But the downturn is the fault (at least in part) of the south east of England. Cities like Birmingham have routinely outperformed London. In the year to June, house prices in Birmingham grew by 5.6% -- their slowest annual rate since December 2015 but still 1.2% above London growth for the same period . National house price growth might paint a negative overview, but there is opportunity for developers and investors – if they know where to look.

Birmingham and Manchester

In business hubs like Manchester and Birmingham, booming jobs markets and accessible housing prices have kept the market buoyant. And both have scope to grow still further.

Birmingham’s service-based economy saw a 30% increase in jobs from 1998-2015, while city centre population growth topped London’s between 2002 and 2015 . Housing demand continues to leave London in the dust, with 69-72% of houses in three Birmingham postcodes reported to be under offer or sold subject to contract in June.

Manchester is top of the leaderboard when it comes to population and job growth and won’t be resigning its spot anytime soon. The city got a £1bn cash injection as part of the Government’s Northern Powerhouse project, which increased jobs by 84% and the city’s population by a whopping 149% between 1998-2015.

The student rental market (one of the highest yielding in the UK) is reflected in the development pipeline, and the affordability of new build developments in the city center is also helping to drive the market.

Bristol and Exeter

We’re expecting job growth in both Bristol and Exeter to outpace the national average as financial, business and technology sectors gain a firmer footing in both cities. While house price in the South West have charted very close to the national average, JLL expects both Bristol and Exeter to see housing and rental market prices grow faster than the South West and national average this year.

**The task**
In the text on regional UK housing markets, by how much did house prices in Birmingham grow in the year to June?

**Provided data**
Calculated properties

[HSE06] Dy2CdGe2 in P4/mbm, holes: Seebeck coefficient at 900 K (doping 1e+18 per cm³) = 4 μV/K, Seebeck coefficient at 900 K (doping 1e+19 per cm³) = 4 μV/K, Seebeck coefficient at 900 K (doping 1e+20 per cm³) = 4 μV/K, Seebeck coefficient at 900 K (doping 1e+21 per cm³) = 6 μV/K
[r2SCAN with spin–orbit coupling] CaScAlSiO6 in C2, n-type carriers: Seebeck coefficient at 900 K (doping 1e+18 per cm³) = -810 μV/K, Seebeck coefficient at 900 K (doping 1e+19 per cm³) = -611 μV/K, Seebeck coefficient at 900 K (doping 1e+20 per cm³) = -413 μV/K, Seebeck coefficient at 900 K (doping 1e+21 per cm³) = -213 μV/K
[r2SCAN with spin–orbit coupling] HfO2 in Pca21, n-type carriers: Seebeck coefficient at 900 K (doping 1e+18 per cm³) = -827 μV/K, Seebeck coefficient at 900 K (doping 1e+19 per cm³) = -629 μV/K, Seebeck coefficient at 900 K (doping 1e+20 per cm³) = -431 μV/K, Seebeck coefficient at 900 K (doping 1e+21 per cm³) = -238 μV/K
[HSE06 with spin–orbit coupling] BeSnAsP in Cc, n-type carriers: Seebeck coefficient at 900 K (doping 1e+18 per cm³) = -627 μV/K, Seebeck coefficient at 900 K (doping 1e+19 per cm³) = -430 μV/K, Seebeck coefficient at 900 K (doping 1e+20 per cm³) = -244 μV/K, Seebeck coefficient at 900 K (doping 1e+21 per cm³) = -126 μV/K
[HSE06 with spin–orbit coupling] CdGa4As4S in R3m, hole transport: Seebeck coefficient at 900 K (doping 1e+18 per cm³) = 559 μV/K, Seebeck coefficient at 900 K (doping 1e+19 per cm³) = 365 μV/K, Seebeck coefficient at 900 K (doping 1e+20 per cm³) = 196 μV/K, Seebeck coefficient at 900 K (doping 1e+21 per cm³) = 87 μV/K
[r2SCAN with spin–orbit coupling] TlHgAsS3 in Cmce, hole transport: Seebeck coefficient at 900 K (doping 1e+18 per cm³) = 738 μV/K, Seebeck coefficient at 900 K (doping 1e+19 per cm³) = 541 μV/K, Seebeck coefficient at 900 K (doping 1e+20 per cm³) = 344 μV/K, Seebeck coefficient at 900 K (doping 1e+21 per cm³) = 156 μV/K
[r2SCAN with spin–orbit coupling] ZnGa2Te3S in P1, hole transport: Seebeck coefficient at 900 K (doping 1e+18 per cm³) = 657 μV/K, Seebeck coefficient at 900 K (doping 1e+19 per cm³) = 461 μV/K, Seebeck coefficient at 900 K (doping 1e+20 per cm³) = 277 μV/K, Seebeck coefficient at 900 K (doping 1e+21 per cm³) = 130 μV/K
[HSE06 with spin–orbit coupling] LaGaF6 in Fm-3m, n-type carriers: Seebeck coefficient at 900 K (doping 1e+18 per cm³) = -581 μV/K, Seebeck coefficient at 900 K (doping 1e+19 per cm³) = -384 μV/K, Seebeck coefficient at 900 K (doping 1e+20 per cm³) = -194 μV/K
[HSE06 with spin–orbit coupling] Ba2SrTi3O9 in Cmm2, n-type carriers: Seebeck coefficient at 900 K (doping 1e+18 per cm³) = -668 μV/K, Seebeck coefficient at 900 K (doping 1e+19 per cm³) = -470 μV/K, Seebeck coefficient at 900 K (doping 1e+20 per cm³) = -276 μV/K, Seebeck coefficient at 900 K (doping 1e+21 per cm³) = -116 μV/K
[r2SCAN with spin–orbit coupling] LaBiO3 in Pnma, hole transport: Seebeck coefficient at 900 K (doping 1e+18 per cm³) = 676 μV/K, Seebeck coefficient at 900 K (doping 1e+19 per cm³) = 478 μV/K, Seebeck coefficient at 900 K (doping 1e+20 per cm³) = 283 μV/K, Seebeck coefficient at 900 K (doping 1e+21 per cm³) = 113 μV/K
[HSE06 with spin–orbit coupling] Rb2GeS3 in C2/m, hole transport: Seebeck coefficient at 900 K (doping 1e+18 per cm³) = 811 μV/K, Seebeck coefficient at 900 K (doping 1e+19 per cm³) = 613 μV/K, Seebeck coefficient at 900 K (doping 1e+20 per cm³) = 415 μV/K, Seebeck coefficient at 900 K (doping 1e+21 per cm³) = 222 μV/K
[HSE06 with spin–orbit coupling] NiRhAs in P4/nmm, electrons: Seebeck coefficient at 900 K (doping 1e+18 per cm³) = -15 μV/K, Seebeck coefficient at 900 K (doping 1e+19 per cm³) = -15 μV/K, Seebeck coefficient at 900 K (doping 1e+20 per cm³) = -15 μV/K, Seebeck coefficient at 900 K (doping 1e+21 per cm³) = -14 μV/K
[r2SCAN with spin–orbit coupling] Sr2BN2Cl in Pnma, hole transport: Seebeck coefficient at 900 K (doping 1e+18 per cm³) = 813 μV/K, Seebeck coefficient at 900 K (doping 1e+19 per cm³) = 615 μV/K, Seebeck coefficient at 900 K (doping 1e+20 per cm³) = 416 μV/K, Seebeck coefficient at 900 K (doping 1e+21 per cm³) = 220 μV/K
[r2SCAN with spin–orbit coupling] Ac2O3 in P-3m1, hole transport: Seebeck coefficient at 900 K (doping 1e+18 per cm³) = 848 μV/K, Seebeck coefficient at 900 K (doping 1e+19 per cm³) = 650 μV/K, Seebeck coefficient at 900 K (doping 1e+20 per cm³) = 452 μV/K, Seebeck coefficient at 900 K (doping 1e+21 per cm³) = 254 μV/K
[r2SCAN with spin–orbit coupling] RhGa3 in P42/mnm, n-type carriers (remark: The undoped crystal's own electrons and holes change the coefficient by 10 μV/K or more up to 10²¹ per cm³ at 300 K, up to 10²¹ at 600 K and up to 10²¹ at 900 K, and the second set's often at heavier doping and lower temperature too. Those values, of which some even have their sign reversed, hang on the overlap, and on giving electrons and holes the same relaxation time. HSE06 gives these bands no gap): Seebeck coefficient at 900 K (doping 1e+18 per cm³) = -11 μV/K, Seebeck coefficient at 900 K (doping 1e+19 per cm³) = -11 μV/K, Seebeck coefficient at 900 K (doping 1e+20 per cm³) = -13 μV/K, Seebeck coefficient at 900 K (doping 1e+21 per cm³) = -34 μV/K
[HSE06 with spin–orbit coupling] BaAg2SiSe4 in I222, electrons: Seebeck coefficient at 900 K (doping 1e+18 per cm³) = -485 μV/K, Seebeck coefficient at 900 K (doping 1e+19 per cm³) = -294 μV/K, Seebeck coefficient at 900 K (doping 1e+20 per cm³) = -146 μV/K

...

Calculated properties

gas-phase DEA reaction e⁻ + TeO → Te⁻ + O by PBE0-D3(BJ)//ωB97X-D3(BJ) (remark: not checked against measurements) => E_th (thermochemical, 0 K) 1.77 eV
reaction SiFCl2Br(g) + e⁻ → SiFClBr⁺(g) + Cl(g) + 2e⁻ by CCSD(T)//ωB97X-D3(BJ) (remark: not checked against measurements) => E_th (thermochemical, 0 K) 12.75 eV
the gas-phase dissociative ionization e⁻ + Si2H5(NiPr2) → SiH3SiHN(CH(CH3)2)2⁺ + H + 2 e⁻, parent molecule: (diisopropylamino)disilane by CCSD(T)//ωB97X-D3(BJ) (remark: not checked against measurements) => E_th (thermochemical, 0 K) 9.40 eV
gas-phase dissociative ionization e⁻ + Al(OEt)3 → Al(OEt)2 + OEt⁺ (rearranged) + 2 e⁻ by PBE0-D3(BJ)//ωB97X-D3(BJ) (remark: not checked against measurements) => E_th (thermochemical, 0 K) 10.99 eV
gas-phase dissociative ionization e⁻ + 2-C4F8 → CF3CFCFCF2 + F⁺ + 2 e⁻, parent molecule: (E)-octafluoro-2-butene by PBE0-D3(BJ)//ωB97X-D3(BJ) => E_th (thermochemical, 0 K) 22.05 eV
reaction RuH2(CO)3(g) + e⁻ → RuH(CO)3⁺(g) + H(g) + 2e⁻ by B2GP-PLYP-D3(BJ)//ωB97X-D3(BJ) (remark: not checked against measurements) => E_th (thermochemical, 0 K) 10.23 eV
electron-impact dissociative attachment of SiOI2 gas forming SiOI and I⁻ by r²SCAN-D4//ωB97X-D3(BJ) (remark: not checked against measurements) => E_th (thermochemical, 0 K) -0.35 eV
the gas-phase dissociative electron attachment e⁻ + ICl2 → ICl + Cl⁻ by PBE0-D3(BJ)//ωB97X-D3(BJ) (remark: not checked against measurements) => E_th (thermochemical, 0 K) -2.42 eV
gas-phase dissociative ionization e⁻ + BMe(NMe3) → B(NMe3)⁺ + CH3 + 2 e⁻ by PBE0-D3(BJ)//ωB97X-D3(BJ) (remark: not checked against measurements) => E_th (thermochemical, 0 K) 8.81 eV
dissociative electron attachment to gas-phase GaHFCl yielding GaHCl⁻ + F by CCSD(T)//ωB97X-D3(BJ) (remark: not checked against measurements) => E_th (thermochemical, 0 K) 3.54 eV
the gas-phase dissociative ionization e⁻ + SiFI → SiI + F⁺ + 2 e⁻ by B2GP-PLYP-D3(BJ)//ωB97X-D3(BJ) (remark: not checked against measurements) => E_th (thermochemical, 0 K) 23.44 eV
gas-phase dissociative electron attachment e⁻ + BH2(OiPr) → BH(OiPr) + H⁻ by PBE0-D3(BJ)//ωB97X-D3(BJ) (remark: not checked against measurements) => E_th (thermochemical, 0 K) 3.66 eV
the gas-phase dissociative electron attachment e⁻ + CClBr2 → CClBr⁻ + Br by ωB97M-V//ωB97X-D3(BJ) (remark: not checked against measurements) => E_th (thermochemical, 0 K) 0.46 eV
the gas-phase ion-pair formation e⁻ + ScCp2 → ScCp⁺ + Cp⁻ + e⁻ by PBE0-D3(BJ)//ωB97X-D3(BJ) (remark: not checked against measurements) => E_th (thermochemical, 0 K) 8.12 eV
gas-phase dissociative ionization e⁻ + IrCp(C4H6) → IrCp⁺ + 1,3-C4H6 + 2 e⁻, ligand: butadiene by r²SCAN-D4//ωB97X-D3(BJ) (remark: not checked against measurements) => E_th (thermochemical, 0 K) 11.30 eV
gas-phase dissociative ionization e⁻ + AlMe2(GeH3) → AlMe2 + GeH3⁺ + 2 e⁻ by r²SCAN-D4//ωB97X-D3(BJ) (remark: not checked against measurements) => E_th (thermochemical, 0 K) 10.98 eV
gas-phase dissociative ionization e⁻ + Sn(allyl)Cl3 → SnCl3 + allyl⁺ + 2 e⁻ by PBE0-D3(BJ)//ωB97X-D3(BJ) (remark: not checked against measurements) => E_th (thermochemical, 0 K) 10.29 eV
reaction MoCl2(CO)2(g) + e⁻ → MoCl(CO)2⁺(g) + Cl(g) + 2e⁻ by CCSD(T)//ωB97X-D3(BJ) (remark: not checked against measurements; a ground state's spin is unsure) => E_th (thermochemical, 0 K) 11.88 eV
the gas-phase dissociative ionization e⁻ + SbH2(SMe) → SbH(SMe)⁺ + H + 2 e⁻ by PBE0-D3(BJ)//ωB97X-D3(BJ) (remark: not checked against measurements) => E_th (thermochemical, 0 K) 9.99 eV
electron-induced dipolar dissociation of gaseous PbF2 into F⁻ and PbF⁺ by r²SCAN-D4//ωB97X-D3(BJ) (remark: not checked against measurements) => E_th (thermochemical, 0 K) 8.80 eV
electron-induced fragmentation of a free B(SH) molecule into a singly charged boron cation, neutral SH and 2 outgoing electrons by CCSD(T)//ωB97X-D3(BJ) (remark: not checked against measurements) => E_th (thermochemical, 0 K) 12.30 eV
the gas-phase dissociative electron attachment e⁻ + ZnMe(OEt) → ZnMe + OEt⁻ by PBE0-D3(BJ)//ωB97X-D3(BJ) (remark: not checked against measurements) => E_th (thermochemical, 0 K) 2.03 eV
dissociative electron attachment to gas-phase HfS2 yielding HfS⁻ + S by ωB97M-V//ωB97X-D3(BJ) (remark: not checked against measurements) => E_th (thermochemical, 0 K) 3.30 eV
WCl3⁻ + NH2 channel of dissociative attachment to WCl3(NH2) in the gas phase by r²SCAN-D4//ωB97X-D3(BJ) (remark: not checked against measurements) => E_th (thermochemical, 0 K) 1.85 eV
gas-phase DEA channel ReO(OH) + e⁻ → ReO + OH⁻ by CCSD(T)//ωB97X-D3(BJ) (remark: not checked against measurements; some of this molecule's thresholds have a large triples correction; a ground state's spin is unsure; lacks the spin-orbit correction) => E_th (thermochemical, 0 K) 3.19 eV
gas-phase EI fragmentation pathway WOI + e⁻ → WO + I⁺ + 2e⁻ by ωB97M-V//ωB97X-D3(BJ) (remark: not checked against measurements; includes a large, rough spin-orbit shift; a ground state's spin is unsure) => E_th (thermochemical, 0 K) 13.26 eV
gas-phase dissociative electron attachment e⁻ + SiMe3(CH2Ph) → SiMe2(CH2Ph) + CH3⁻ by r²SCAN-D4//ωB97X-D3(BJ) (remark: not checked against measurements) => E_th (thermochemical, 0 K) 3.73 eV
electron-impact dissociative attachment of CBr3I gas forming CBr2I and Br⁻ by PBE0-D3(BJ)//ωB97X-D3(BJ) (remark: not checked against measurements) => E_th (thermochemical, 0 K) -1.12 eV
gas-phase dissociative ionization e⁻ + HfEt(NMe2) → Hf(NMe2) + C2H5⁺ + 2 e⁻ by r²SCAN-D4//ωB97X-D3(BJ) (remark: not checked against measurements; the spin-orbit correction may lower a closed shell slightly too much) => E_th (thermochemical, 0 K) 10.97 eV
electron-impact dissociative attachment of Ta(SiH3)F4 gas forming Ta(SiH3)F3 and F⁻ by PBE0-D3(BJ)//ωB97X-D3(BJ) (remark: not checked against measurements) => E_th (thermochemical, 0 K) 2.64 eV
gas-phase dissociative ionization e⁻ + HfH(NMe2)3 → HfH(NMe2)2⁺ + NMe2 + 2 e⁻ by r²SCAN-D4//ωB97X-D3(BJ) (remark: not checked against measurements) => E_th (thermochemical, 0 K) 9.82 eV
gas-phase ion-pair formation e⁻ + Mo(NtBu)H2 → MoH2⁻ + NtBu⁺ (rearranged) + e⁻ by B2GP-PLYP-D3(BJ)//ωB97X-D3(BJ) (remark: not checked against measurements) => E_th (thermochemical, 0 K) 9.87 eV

**Result of this task**
They grew by 5.6%.